■ WHAT YOU HAVE TO DO: Lines holding the string "upper": copy each one from the listing below.

DATASET below:

When few-layer WS2 (N = 3) in the AbA CaC AbA configuration (sites lettered from the bottom, anions in capitals, in an applied vertical field D/ε0, positive upward, atoms held fixed, steps are vacuum above minus below, without the applied field's own drop) is calculated with rev-vdW-DF2 (remark: not checked against measurements), the Δφ (D/ε0 = -2 V/nm) is -3118.3 mV, the Δφ (D/ε0 = -1 V/nm) is -1559.0 mV, the Δφ (D/ε0 = -0.4 V/nm) is -623.7 mV, the Δφ (D/ε0 = 0 V/nm) is 0.0 mV, the Δφ (D/ε0 = 0.4 V/nm) is 623.7 mV and the Δφ (D/ε0 = 1 V/nm) is 1559.0 mV.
Computed values

Cl6La3Sr4Te4 (R-3m) was studied in DFT-r2SCAN, where its volume equals 31.6 Å^3/atom.
Fe3O10V3 (P-1) was studied in r²SCAN+U, where its volume equals 10.3 Å^3/atom.
Within r²SCAN+rVV10, sodium hexabromoplatinate(IV) (Na2PtBr6) (P-31m) is found to have a volume of 29.7 Å^3/atom.
Within r²SCAN+rVV10, Br12Fe2W (P-31m) is found to have a volume of 28.1 Å^3/atom.
Within DFT-PBE, Rh2MnAl (Fm-3m) is found to have a volume of 13.8 Å^3/atom.
Within DFT-r2SCAN, CuRuO3 (C2) is found to have a volume of 10.4 Å^3/atom.
Within rev-vdW-DF2, Lu4CO2Se2 (R-3m) is found to have a volume of 17.3 Å^3/atom.
HfFe2Pd5 (P4/mmm) was studied in DFT-r2SCAN, where its volume equals 14.8 Å^3/atom.
IrK2O6Zr (Fm-3m) was studied in DFT-r2SCAN, where its volume equals 12.9 Å^3/atom.
As measured, CdTe (F-43m) has a volume of 34.01 Å³/atom (diffraction). zinc-blende CdTe (F-43m) was studied in r²SCAN+D4, where its volume equals 34.8 Å^3/atom.
Within DFT-PBE, N2TaZr (P6_3/mmc) is found to have a volume of 11.3 Å^3/atom.
Within r²SCAN+rVV10, BiIrS3 (Pnma) is found to have a volume of 20.0 Å^3/atom.
Ni2PSi3 (Pn-3m) was studied in DFT-PBE, where its volume equals 13.6 Å^3/atom.
Within DFT-r2SCAN, calcium ferrite (CaFe2O4) (P2/m) is found to have a volume of 12.1 Å^3/atom.
As measured, Fe3Se4 (C2/m) has a volume of 17.70 Å³/atom (diffraction). triiron tetraselenide (Fe3Se4) (Pmm2) was studied in DFT-PBE, where its volume equals 24.5 Å^3/atom.
BO4PbRu (Pnma) was studied in DFT-r2SCAN, where its volume equals 12.7 Å^3/atom.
Simulation summary

HSE06 (partly with r2SCAN force constants) + T-matrix and Boltzmann transport predicts that S incorporated on the P sublattice in InP (charge +1, no free-carrier scattering, 1e20 defects/cm³) (remark: the same calculation in r2SCAN missed its lab check on dopants that give free carriers) has a κ_lat at 300 K with the defects modeled as pure mass disorder of 71.7 W/m·K.

HSE06 (partly with r2SCAN force constants) + T-matrix and Boltzmann transport predicts that P incorporated on the N sublattice in beta-Si3N4 (6h N site, charge +1, 1 unpaired electron, no free-carrier scattering, 1e20 defects/cm³) (remark: the same calculation in r2SCAN missed its lab check on dopants that give free carriers; the defect's scattering is probably a little low; leaves out scattering by the defect's spin or reorientation; this method makes the pure crystal's conductivity far too high) has a phonon thermal conductivity normal to the c-axis at 300 K of 58.4 W/m·K and a lattice thermal conductivity along the c axis at 300 K of 110 W/m·K.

## Cs2Ni3Se4 [Fmmm], p-type carriers
HSE06+SOC results
S at carrier concentration 1e+18 cm⁻³ and T = 300 K: 613 μV/K
S at carrier concentration 1e+19 cm⁻³ and T = 300 K: 414 μV/K
S at carrier concentration 1e+20 cm⁻³ and T = 300 K: 218 μV/K
S at carrier concentration 1e+21 cm⁻³ and T = 300 K: 44 μV/K

## Ca2CdSb2 [Pnma], calculated at 300 K
r2SCAN+rVV10 results
upper cut-off frequency enclosing 50% of the integrated spectral thermal conductivity κ(ω): 36 cm-1
upper cut-off frequency enclosing 90% of the integrated spectral thermal conductivity κ(ω): 173 cm-1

End of DATASET.

■ SOLUTION:
upper cut-off frequency enclosing 50% of the integrated spectral thermal conductivity κ(ω): 36 cm-1
upper cut-off frequency enclosing 90% of the integrated spectral thermal conductivity κ(ω): 173 cm-1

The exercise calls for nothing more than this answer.